Perhaps this scene is there to emphasize that Kafkaesque nightmare. But it plays out so big and broad that, for a Nordic viewer like myself, it felt closer to Kabuki theater than anything else. To Mungiu's credit, some moments hint, even subtly, that while religion is the easiest route to this persecution, xenophobia and racism are the fuel that propel this engine. But I can't help but wonder what this film would look like if the family at its heart weren't Christian, but of any other religion?
Perhaps Mungiu intends to highlight how little even familiarity matters when extremism is at play. It certainly feels that way as the trial progresses, and Mihai and Lisbet must provide an answer for every attack on their personal beliefs.
There are genuine issues in the Nordic countries. We're a cold, isolated, and difficult people who, if bureaucracy didn't exist, would invent it solely so we'd have something to do. There is no need to invent things to discuss problems that already exist. Even if it is meant in earnest, it only muddies the waters.
When Mihai alerts his native country of their distress, Romania sends delegates and news teams to help. Even here, Mungiu goes for the obvious and centrist approach. The teams are ultimately there to help themselves and their ultra-conservative cause. Mihai, helpless and naive, refuses to engage, even as he's asked point-blank about the matter. Everyone is bad on both sides, Mungiu says, and perhaps even that is with a degree of non-committedness.
As the torment goes to court, Mungiu abandons all semblance of realism. When Mihai and Lisbet ask how the child protective services can do all this, everyone just shrugs and says they can do what they want. It's meant to be upsetting, but it's so absurd, especially to anyone who has seen how slow bureaucracies are in this part of the world, that it fails to register. Even if these entities were this evil, they are not this efficient.

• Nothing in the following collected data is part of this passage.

Calculations on a Ga atom (bonded to 4 O at 1.80 to 1.90 Å) in amorphous InGaZnO4 cooled from the melt at 3 K/ps (non-defective cell, melt-quench realization 7) with r2SCAN with semicore states (remark: such values missed their lab check; a learned potential made the glass) yield a ⁷¹Ga QCC (C_Q) of 20.1 MHz.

First-principles data

We ran WC on Ga2GeTe (110) (I-42d) (slab thickness = 12.6 Å) and found that its CBM depth below vacuum is 3.95 eV.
DFT results

crystal; case; functional; remark; ionisation energy [eV]
cadmium iodide; two-dimensional (2D) nanosheet; HSE06; -; 6.95
tin monoxide; two-dimensional (2D) nanosheet, uniaxial Δa/a0 = +4.8% at fixed transverse dimensions, with a the shortest lattice vector; HSEsol; -; 5.93
GeSnSe4; sheet; r²SCAN; -; 6.00
Al2SeS; two-dimensional (2D) nanosheet; r²SCAN; -; 6.18
Sn3S2Se4; two-dimensional (2D) nanosheet, in-plane strain: +0.8%, biaxial; optB88-vdW; doubtful; 6.29
tin diselenide; two-dimensional (2D) nanosheet, same cell size and shape as PtSe2; HSE06; -; 6.20
GeSb2Se2Te2; two-dimensional (2D) nanosheet; r²SCAN; doubtful; 4.53
Si3H; sheet, +1% biaxial strain in its plane; LDA; -; 4.80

Computed values

Rb2PdI2Br2 (space group Pmm2) was studied in r2SCAN+rVV10, where its effective hole mass parallel to a equals 1.3 m_e, its hole effective mass along b equals 3.0 m_e and its hole effective mass along the c axis equals 4.1 m_e.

ordered Hf₀.₂₅Ti₀.₇₅N (#12), W_Ti (site 2 of 3), sublattice concentration 1/18 | DFT (r2SCAN) | density of states within about 0.4 eV of the Fermi level 0.388 states/eV per atom
Cl5 Cs2 Tl1(1 0 0) surface (#107), 11.6 Å slab | HISS+SOC | electron affinity 4.29 eV
As3 B2 In2 P1(0 1 0) surface (#8), 5.6 Å slab | hybrid DFT (HSE06) | calculated smallest direct gap 0.673 eV
calcium wolframate (CaWO₄) (#88), Sc_W, sublattice concentration 1/8 | PBEsol+SOC | net spin moment of the cell 2.999 μB | largest spin moment on one atom 0.498 μB | largest orbital moment on one atom, in size 0.004 μB
S2 Sc1 Se3 Si1 Y5 (#8) | DFT (r2SCAN) | volume 22.7 Å³ per atom
Hf2IrAl8 (P4/mmm) | N12 | density of states within about 0.4 eV of the Fermi level 0.363 states/eV per atom
Hf1 N5 Nb1 Zr3 (#107), F_N (next to 4 Hf, 1 Nb and 1 Zr), sublattice concentration 1/25 | DFT (r2SCAN) | density of states within about 0.4 eV of the Fermi level 0.296 states/eV per atom
ordered Cd₀.₄Zn₀.₆S₀.₂Te₀.₈(11-20) surface (#160), 6.5 Å slab | HISS | electron affinity 3.33 eV
Cu1 Ga1 Ge1(1 1 0) surface (#216), 4.1 Å slab | HISS+SOC (remark: doubtful) | density of states within about 0.2 eV of the Fermi level 0.336 states/eV per atom
Ag1 Te6 Ti3 (#148) | hybrid DFT (HSE06) (remark: doubtful: it includes the strain energy of another functional's geometry) | formation energy -0.70 eV per atom
rock-salt sodium hydride(0 0 1) surface, 9.6 Å slab | r2SCAN+D3(BJ) | electron affinity 0.65 eV
Ba5 Ca1 (#189) | hybrid DFT (HSE06) | formation energy 0.03 eV per atom
Au3 Bi1 In1 Sb1 (#11), neutral Vac_Bi, supercell of 24 atoms | rev-vdW-DF2 | density of states within about 0.4 eV of the Fermi level 0.407 states/eV per atom
GeSi4C2 (Cm), neutral H interstitial, 42-atom cell, from the pure elements | PET-MAD-S 1.6 (machine-learned potential) | formation energy 1.15 eV
trilead tetraoxide (Pb₃O₄) (#55), Ru_Pb (site 2 of 2), sublattice concentration 1/12 | hybrid DFT (HSE06) | calculated widest gap near the Fermi level 1.160 eV | calculated gap between filled and empty levels 1.160 eV; vs expt.: undoped Pb3O4 (red lead, P42/mbc): band gap 2.14 eV
Ga2 La1 Pd5 Y1 (#123), neutral La_Y, 36-atom cell, μ_i = μ_i(pure element) | r2SCAN+rVV10+SOC (remark: doubtful: it includes the strain energy of another functional's geometry) | formation energy -0.09 eV
S4 Sn1 Te1 (#31), Bi_Te, sublattice concentration 1/4 | HSE06+D3(BJ) (remark: doubtful) | calculated widest gap near the Fermi level 0.794 eV | net spin moment of the cell 1 μB
Al4 Au1 Ba2 Pd1 (#38), neutral Vac_Au, 32-atom cell, μ_i = μ_i(pure element) | PET-OMat-S (machine-learned potential) | formation energy 2.19 eV
Ti4Ir3 (P-1), (010) surface, 11.5 Å film | DFT (r2SCAN) | surface energy 2.05 J/m²
nickel monosilicide (NiSi) (#59) | DFT (r2SCAN) | lattice constant a 2.948 Å | lattice constant b 3.284 Å | lattice constant c 4.671 Å | density 6.373 g/cm³ | mean distance to the nearest neighbour 2.335 Å | shortest distance between two atoms 2.335 Å; vs expt.: a = 3.021 Å (synchrotron powder XRD, on the paper's own axes); NiSi (B31 (MnP type), Pnma): density 5.86 g/cm³
Ge1 Nb2 Si2 Ta1 Ti3 (#38) | r2SCAN+SOC | density of states within about 0.4 eV of the Fermi level 0.733 states/eV per atom
Hf2 Rh4 Sc1 Zn1(10-10) surface (#166), 6.4 Å slab | MACE-MPA-0 (machine-learned potential) | surface energy 1.78 J/m²
CuGeAsS (R3m), (11-20) surface, 5.7 Å film | DFT (LDA) | density of states within about 0.2 eV of the Fermi level 0.364 states/eV per atom
S1 Se6 Zn7 (#44), neutral S_Se (site 2 of 3), supercell of 28 atoms | DFT (r2SCAN) | mean outward shift of the defect site's first shell of neighbours -0.087 Å | largest shift of a host atom 0.096 Å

Fjord is a well-directed feature. Mungiu is incapable of delivering anything but quality in this regard. But his script is too big and too small at all once, and the attempt to paint an image of a remote village that somehow still represents an entire country is foolhardy. Still, both Sebastian Stan and Renate Reinsve give tremendous performances that make the result watchable and, at times, even intriguing. It is in the moments where Mungiu's writing fails them that Fjord proves most frustrating. It reminds us that not even pristine acting or talented directing can survive an aimless script.
Perhaps Fjord is meant to be surrealist. Maybe it is just a fable, and my expectations are unjust, because it doesn't strive for realism. Yet it consistently points at the world and expresses its frustrations at how broken things are. But if its examples are twisted and intentionally exaggerated reflections, then I wonder what the correct reaction is?